→ **ABOUT THIS EXERCISE**: These entries are to be set down again exactly.

→ **RECORDS SUPPLIED**:
{"compound": "Lu2ZnSb", "space_group": "No. 38", "method": "r2SCAN meta-GGA", "volume [Å³/atom]": 23.5}
{"compound": "RbLiSe", "space_group": "No. 129", "method": "DFT-LDA", "volume [Å³/atom]": 24.5}
{"compound": "SrCu2Ga", "space_group": "C2/m", "method": "PET-OMAD-S (machine-learned potential)", "volume [Å³/atom]": 20.3, "measured": "SrCu2Ga (R-3m): volume 20.96 Å³/atom (diffraction)"}
{"compound": "Bi2STeCl2", "space_group": "No. 156", "method": "r2SCAN+D3(BJ)", "volume [Å³/atom]": 30.6}
{"compound": "CrRh4", "space_group": "No. 87", "system": "-1% uniaxial strain along [100]", "method": "r2SCAN meta-GGA", "volume [Å³/atom]": 13.6}
{"compound": "ScAl4Sb5", "space_group": "No. 82", "method": "r2SCAN+SOC", "volume [Å³/atom]": 30.8}
{"compound": "Cs2HgGeS4", "space_group": "No. 5", "method": "PET-OMat-S (machine-learned potential)", "volume [Å³/atom]": 32.6}
{"compound": "Bi2O2Se", "space_group": "No. 139", "system": "+2% biaxial strain in the (100) plane", "method": "PET-OMat-S (machine-learned potential)", "volume [Å³/atom]": 19.6, "measured": "unstrained Bi2O2Se (I4/mmm): volume 18.49 Å³/atom (diffraction)"}
{"compound": "CuNb2Sb3", "space_group": "P-4m2", "system": "+1.5% uniaxial strain along [001]", "method": "r2SCAN meta-GGA", "volume [Å³/atom]": 20.0}
{"compound": "rock-salt SrO", "space_group": "Fm-3m", "method": "r2SCAN+D3(BJ)", "volume [Å³/atom]": 17.0, "measured": "volume 14.99 Å³/atom (diffraction)"}
{"compound": "BaSrPdGa", "space_group": "No. 160", "method": "PET-MAD-S 1.6 (machine-learned potential)", "volume [Å³/atom]": 35.7}
{"compound": "Cu4InSn", "space_group": "F-43m", "method": "DFT (PBEsol)", "volume [Å³/atom]": 14.8}
{"compound": "Cs2Al2Sb2S", "space_group": "No. 12", "method": "PET-OMAD-S (machine-learned potential)", "volume [Å³/atom]": 32.8}
{"compound": "Sr4ZnIn", "space_group": "No. 123", "system": "-1.2% uniaxial strain along [001]", "method": "DFT (PBEsol)", "volume [Å³/atom]": 36.7}
{"compound": "Ni3Sb", "space_group": "No. 194", "method": "DFT-LDA", "volume [Å³/atom]": 12.1, "measured": "Ni3Sb (Pmmn): volume 13.02 Å³/atom (diffraction)"}
{"compound": "FeCo4Mn", "space_group": "No. 191", "system": "-2.4% uniaxial strain along [0001]", "method": "r2SCAN meta-GGA", "remark": "doubtful", "volume [Å³/atom]": 11.4}
{"compound": "Rb2ThCl4IBr", "space_group": "No. 8", "method": "DFT (PBEsol)", "volume [Å³/atom]": 35.2}
{"compound": "CdZnI3Br", "space_group": "P1", "method": "MACE-MPA-0+D3(BJ) (machine-learned potential)", "volume [Å³/atom]": 38.3}
{"compound": "LaCr2Si2C", "space_group": "No. 123", "system": "+1% uniaxial strain along [001]", "method": "DFT-LDA", "volume [Å³/atom]": 14.0}
{"compound": "Ba2ZnF6", "space_group": "P-3m1", "system": "-0.75% uniaxial strain along [0001]", "method": "r2SCAN meta-GGA", "volume [Å³/atom]": 14.5}
{"compound": "AlPtNiZn", "space_group": "No. 119", "method": "r2SCAN meta-GGA", "volume [Å³/atom]": 13.0}
{"compound": "Ta6MoRh", "space_group": "No. 65", "method": "DFT (PBEsol)", "volume [Å³/atom]": 16.7}
{"compound": "MgZn2O3", "space_group": "No. 71", "method": "r2SCAN meta-GGA", "volume [Å³/atom]": 9.6}
{"compound": "CdTe", "system": "+1% biaxial strain in the (111) plane", "method": "DFT (PBEsol)", "volume [Å³/atom]": 34.6, "measured": "unstrained CdTe (F-43m): volume 34.01 Å³/atom (diffraction)"}
{"compound": "RbTlCuAuI4", "space_group": "No. 5", "method": "r2SCAN+D3(BJ)", "volume [Å³/atom]": 37.7}
{"compound": "ilmenite-type CaPbO3", "space_group": "No. 148", "method": "r2SCAN meta-GGA", "volume [Å³/atom]": 14.5}
{"compound": "HfSiO4", "space_group": "No. 141", "method": "HSE03", "volume [Å³/atom]": 10.7, "measured": "volume 10.73 Å³/atom (diffraction)"}
{"compound": "Ti6ZnSb2", "space_group": "P-62m", "method": "rMS-RPBEl", "volume [Å³/atom]": 18.0}
{"compound": "CrMn2Pt", "space_group": "No. 123", "method": "DFT (PBEsol)", "remark": "doubtful", "volume [Å³/atom]": 12.3}
{"compound": "CrRu2Ga", "space_group": "No. 225", "method": "r2SCAN meta-GGA", "remark": "doubtful", "volume [Å³/atom]": 13.2}
{"compound": "Sr4GeSeI2", "space_group": "No. 10", "method": "r2SCAN meta-GGA", "volume [Å³/atom]": 36.7}
{"compound": "In6SbPTe4", "space_group": "C2/m", "method": "r2SCAN meta-GGA", "volume [Å³/atom]": 28.0}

→ **ANSWER FOR THIS EXERCISE**:
{"compound": "Lu2ZnSb", "space_group": "No. 38", "method": "r2SCAN meta-GGA", "volume [Å³/atom]": 23.5}
{"compound": "RbLiSe", "space_group": "No. 129", "method": "DFT-LDA", "volume [Å³/atom]": 24.5}
{"compound": "SrCu2Ga", "space_group": "C2/m", "method": "PET-OMAD-S (machine-learned potential)", "volume [Å³/atom]": 20.3, "measured": "SrCu2Ga (R-3m): volume 20.96 Å³/atom (diffraction)"}
{"compound": "Bi2STeCl2", "space_group": "No. 156", "method": "r2SCAN+D3(BJ)", "volume [Å³/atom]": 30.6}
{"compound": "CrRh4", "space_group": "No. 87", "system": "-1% uniaxial strain along [100]", "method": "r2SCAN meta-GGA", "volume [Å³/atom]": 13.6}
{"compound": "ScAl4Sb5", "space_group": "No. 82", "method": "r2SCAN+SOC", "volume [Å³/atom]": 30.8}
{"compound": "Cs2HgGeS4", "space_group": "No. 5", "method": "PET-OMat-S (machine-learned potential)", "volume [Å³/atom]": 32.6}
{"compound": "Bi2O2Se", "space_group": "No. 139", "system": "+2% biaxial strain in the (100) plane", "method": "PET-OMat-S (machine-learned potential)", "volume [Å³/atom]": 19.6, "measured": "unstrained Bi2O2Se (I4/mmm): volume 18.49 Å³/atom (diffraction)"}
{"compound": "CuNb2Sb3", "space_group": "P-4m2", "system": "+1.5% uniaxial strain along [001]", "method": "r2SCAN meta-GGA", "volume [Å³/atom]": 20.0}
{"compound": "rock-salt SrO", "space_group": "Fm-3m", "method": "r2SCAN+D3(BJ)", "volume [Å³/atom]": 17.0, "measured": "volume 14.99 Å³/atom (diffraction)"}
{"compound": "BaSrPdGa", "space_group": "No. 160", "method": "PET-MAD-S 1.6 (machine-learned potential)", "volume [Å³/atom]": 35.7}
{"compound": "Cu4InSn", "space_group": "F-43m", "method": "DFT (PBEsol)", "volume [Å³/atom]": 14.8}
{"compound": "Cs2Al2Sb2S", "space_group": "No. 12", "method": "PET-OMAD-S (machine-learned potential)", "volume [Å³/atom]": 32.8}
{"compound": "Sr4ZnIn", "space_group": "No. 123", "system": "-1.2% uniaxial strain along [001]", "method": "DFT (PBEsol)", "volume [Å³/atom]": 36.7}
{"compound": "Ni3Sb", "space_group": "No. 194", "method": "DFT-LDA", "volume [Å³/atom]": 12.1, "measured": "Ni3Sb (Pmmn): volume 13.02 Å³/atom (diffraction)"}
{"compound": "FeCo4Mn", "space_group": "No. 191", "system": "-2.4% uniaxial strain along [0001]", "method": "r2SCAN meta-GGA", "remark": "doubtful", "volume [Å³/atom]": 11.4}
{"compound": "Rb2ThCl4IBr", "space_group": "No. 8", "method": "DFT (PBEsol)", "volume [Å³/atom]": 35.2}
{"compound": "CdZnI3Br", "space_group": "P1", "method": "MACE-MPA-0+D3(BJ) (machine-learned potential)", "volume [Å³/atom]": 38.3}
{"compound": "LaCr2Si2C", "space_group": "No. 123", "system": "+1% uniaxial strain along [001]", "method": "DFT-LDA", "volume [Å³/atom]": 14.0}
{"compound": "Ba2ZnF6", "space_group": "P-3m1", "system": "-0.75% uniaxial strain along [0001]", "method": "r2SCAN meta-GGA", "volume [Å³/atom]": 14.5}
{"compound": "AlPtNiZn", "space_group": "No. 119", "method": "r2SCAN meta-GGA", "volume [Å³/atom]": 13.0}
{"compound": "Ta6MoRh", "space_group": "No. 65", "method": "DFT (PBEsol)", "volume [Å³/atom]": 16.7}
{"compound": "MgZn2O3", "space_group": "No. 71", "method": "r2SCAN meta-GGA", "volume [Å³/atom]": 9.6}
{"compound": "CdTe", "system": "+1% biaxial strain in the (111) plane", "method": "DFT (PBEsol)", "volume [Å³/atom]": 34.6, "measured": "unstrained CdTe (F-43m): volume 34.01 Å³/atom (diffraction)"}
{"compound": "RbTlCuAuI4", "space_group": "No. 5", "method": "r2SCAN+D3(BJ)", "volume [Å³/atom]": 37.7}
{"compound": "ilmenite-type CaPbO3", "space_group": "No. 148", "method": "r2SCAN meta-GGA", "volume [Å³/atom]": 14.5}
{"compound": "HfSiO4", "space_group": "No. 141", "method": "HSE03", "volume [Å³/atom]": 10.7, "measured": "volume 10.73 Å³/atom (diffraction)"}
{"compound": "Ti6ZnSb2", "space_group": "P-62m", "method": "rMS-RPBEl", "volume [Å³/atom]": 18.0}
{"compound": "CrMn2Pt", "space_group": "No. 123", "method": "DFT (PBEsol)", "remark": "doubtful", "volume [Å³/atom]": 12.3}
{"compound": "CrRu2Ga", "space_group": "No. 225", "method": "r2SCAN meta-GGA", "remark": "doubtful", "volume [Å³/atom]": 13.2}
{"compound": "Sr4GeSeI2", "space_group": "No. 10", "method": "r2SCAN meta-GGA", "volume [Å³/atom]": 36.7}
{"compound": "In6SbPTe4", "space_group": "C2/m", "method": "r2SCAN meta-GGA", "volume [Å³/atom]": 28.0}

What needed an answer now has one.